## REQUIRED ACTION
Within the data that follows, set down exactly the lines from the one containing "ZrSe2 & R-3m" through the one containing "38 & - & HSE06", both ends included.

## Data records
Formula & Space group & System & Method & Remark & Calculated band gap [eV] & experiment \\
\hline
W$_{2}$TiO$_{6}$ & No. 187 & - & DFT-LDA & - & 0.00 & - \\
TaW$_{3}$S$_{4}$Se$_{4}$ & No. 44 & biaxial ε$_{∥}$ = -2.4%, (010) plane & r2SCAN+D3(BJ)+SOC & - & 0.00 & - \\
TiMoCu$_{4}$Ag$_{2}$ & No. 115 & - & r2SCAN+rVV10 & - & 0.00 & - \\
MnNi$_{2}$Co & No. 139 & - & PBEsol+DMFT & - & 0.00 & - \\
Ni$_{2}$CuIn & No. 225 & - & HSE06 hybrid DFT & - & 0.00 & - \\
GeI$_{3}$ & No. 148 & - & DD-RSH-CAM & - & 3.79 & - \\
Si2N2O & Cmc21 & +1.2% shear strain between [100] and [001] & HSE06 hybrid DFT & - & 6.62 & - \\
ZrSe2 & R-3m & on the lattice of SnSe2 & HSE06+D3(BJ) & - & 1.06 & unstrained ZrSe2 (P-3m1): band gap 1.18 eV \\
Cs$_{3}$H$_{2}$F & No. 71 & - & PBE0 & - & 4.54 & - \\
HfTiW$_{2}$Si$_{2}$ & No. 38 & - & HSE06 hybrid DFT & - & 0.00 & - \\
NiPbH6 & R-3m & +1.2% biaxial strain in the (10-10) plane & TPSSh & - & 3.04 & - \\
Mg$_{2}$CdI$_{6}$ & No. 12 & at 8 gigapascals & HSE06+D3 & - & 2.92 & - \\
Co$_{2}$WSi$_{3}$ & No. 115 & biaxial ε$_{∥}$ = -0.8%, (001) plane & DFT (PBEsol) & - & 0.00 & - \\
Fe$_{2}$Ga$_{2}$O$_{5}$ & No. 164 & - & PBEsol+DMFT & - & 0.00 & - \\
Fe$_{3}$Co$_{4}$Ni$_{5}$ & No. 25 & biaxial ε$_{∥}$ = +1%, (001) plane & DFT (PBEsol) & - & 0.00 & - \\
BaPb$_{2}$O$_{3}$ & No. 15 & at 2 gigapascals & evGW0@PBEsol & - & 2.54 & - \\
TlTi2N & R3m & - & r2SCAN meta-GGA & - & 0.00 & - \\
InAl$_{5}$P$_{6}$ & No. 21 & biaxial ε$_{∥}$ = -0.75%, (001) plane & HSE06@PBE & - & 2.25 & - \\
La4PSbAs2 & Cmmm & -2.25% biaxial strain in the (001) plane, other dimensions held & HSE06 hybrid DFT & - & 0.00 & - \\
AgRa2ReO6 & Fm-3m & - & HSE06 hybrid DFT & - & 2.36 & - \\
Mg$_{3}$CrO$_{6}$ & No. 146 & - & PBEsol+DMFT & - & 1.11 & - \\
Pb$_{2}$ZrTaO$_{6}$ & No. 225 & - & AM05 & - & 0.00 & - \\
Zr$_{2}$Pt$_{2}$Se$_{7}$Te & No. 156 & shear strain of +1.2% between the [1$\bar{1}$00] and [11$\bar{2}$0] directions & GFN1-xTB (tight binding) & doubtful: so small a gap may close between the k-points & 0.05 & - \\
Sr$_{2}$PtI & No. 11 & - & MS1 & - & 0.00 & - \\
Calculated properties

rhombohedral AlInO3 in R3m, no. 160; DFT (PBEsol); calculated smallest direct gap: 2.396 eV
First-principles data

SevenNet-l3i5 (machine-learned potential) run on AlLu2YN4 (No. 160) finished: shear modulus (VRH average) = 90.85 GPa, Young's modulus (Voigt–Reuss–Hill average) = 233.0 GPa, elastic constant C11 = 298.4 GPa, elastic constant C12 = 138.9 GPa, elastic constant C13 = 96.80 GPa, elastic constant C33 = 345.9 GPa
vdW-DF-C09 run on CoFeO2 (No. 156), under uniaxial strain of +0.75% in the [0001] direction finished: net magnetization = 1.68 μB per atom
MS2 run on TiMoS4 (P2/m), +3% biaxial strain in the (001) plane finished: density of states within about 0.2 eV of the Fermi energy = 0.607 states/eV per atom
MEAM (force field) run on hcp Pt (P63/mmc) finished: shear modulus (VRH average) = 75.15 GPa, Young's modulus (Voigt–Reuss–Hill average) = 207.4 GPa, elastic constant C11 = 403.5 GPa, elastic constant C12 = 241.2 GPa, elastic constant C13 = 230.2 GPa, elastic constant C33 = 381.5 GPa; vs experiment: Pt (fcc, Fm-3m): shear modulus = 61 GPa (commercial purity), Young's modulus = 173 GPa (293 K)
PBE run on BiSnCuAg (No. 156) (remark: doubtful) finished: mean Fermi speed = 8.206 10⁵ m/s
MACE-MPA-0 (machine-learned potential) run on PtCuS2 (No. 164) (remark: without LO-TO splitting) finished: ω_max(Γ) = 238 cm-1
PBEsol run on LiBiZr2O6 (C2/m) (remark: doubtful) finished: harmonic average of the effective mass of holes over crystal directions = 2.140 m0
r²SCAN run on VNbTa2O10 (No. 6), under uniaxial strain of +1% in the [100] direction finished: energy difference ΔE with respect to the unstrained lattice = 0.781 meV per atom, uniaxial stress (tension positive) = 2.082 GPa
r2SCAN+rVV10 run on carborundum (SiC) (No. 187) (remark: doubtful) finished: harmonic average of the effective mass of holes over crystal directions = 0.753 m0; vs experiment: SiC (4H, P63mc): hole mass = 1 m_e (density-of-states)
PBEsol run on rutile tin(IV) oxide (No. 136), initial structure: Imma finished: bulk elastic modulus = 198 GPa; vs experiment: bulk modulus = 203 GPa (rutile)
PBE run on Ge5SiN8 (R-3m) finished: electron effective mass m* = 0.40 m0
PBE+U run on FeBi2ScO6 (No. 146), -1% biaxial strain parallel to (0001) (remark: doubtful) finished: harmonic average of the effective mass of holes over crystal directions = 1.823 m0
PBEsol run on HfZrSr2O6 (No. 87) finished: ρ = 6.609 g/cm^3, mean NN distance = 2.173 angstrom, length of lattice vector a = 5.726 angstrom, cell length c = 8.291 angstrom, minimum distance from Zr to any other atom = 2.083 angstrom
rVV10 run on bismuth(I) bromide (BiBr) (No. 12), constrained to the BiI lattice (remark: doubtful: the gap is so narrow that the bands may be inverted) finished: harmonic average of the effective mass of holes over crystal directions = 0.332 m0
GFN1-xTB (tight binding) run on WSSe (No. 164), under uniaxial strain of +1.2% in the [1-100] direction finished: V/N = 18.1 Å3/atom
PBEsol run on PbCsBr2Cl (No. 123), +1% biaxial strain parallel to (110) finished: calculated lowest direct bandgap = 1.284 eV; vs experiment: unstrained PbCsBr2Cl (alloy, Pnma): band gap = 2.59 eV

Calculated properties

r2SCAN predicts that Rh$_6$Mn$_2$B in Fm-3m has an electric field gradient (EFG) V$_{zz}$ at boron nuclei of 0.05 ×10²¹ V/m², a B quadrupolar asymmetry parameter η$_Q$ of 0.00, an absolute value of the nuclear quadrupole coupling constant of boron of 0.046 MHz and a highest pure quadrupole resonance frequency of boron of 0.023 MHz.
r2SCAN+U shifted to the HSE06 gap gives Pd$_3$Mn$_2$O$_8$ in C2/m a theoretical absorption onset relative to the band gap of 0.14 eV, an E$_{onset}$ (direct absorption, α = 10/μm) of 2.29 eV, a linear absorption coefficient (direct transitions, 589 nm) of 0.00 per μm and a theoretical maximum power conversion efficiency of a 0.5 μm thick solar cell from direct absorption of 17.9 %.
r2SCAN predicts that MnPd4Au4 in I4/mmm has a mean Bader basin volume V$_{Bader}$ of Mn of 10.8 Å3, a mean Bader basin volume V$_{Bader}$ of Pd of 15.7 Å3 and a mean Bader basin volume V$_{Bader}$ of Au of 17.7 Å3.
r2SCAN+U predicts that CuLaCsO$_3$ in C2/m has an average volume per atom of 17.4 Å3/atom.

## RESULT OF THIS TASK
ZrSe2 & R-3m & on the lattice of SnSe2 & HSE06+D3(BJ) & - & 1.06 & unstrained ZrSe2 (P-3m1): band gap 1.18 eV \\
Cs$_{3}$H$_{2}$F & No. 71 & - & PBE0 & - & 4.54 & - \\
HfTiW$_{2}$Si$_{2}$ & No. 38 & - & HSE06 hybrid DFT & - & 0.00 & - \\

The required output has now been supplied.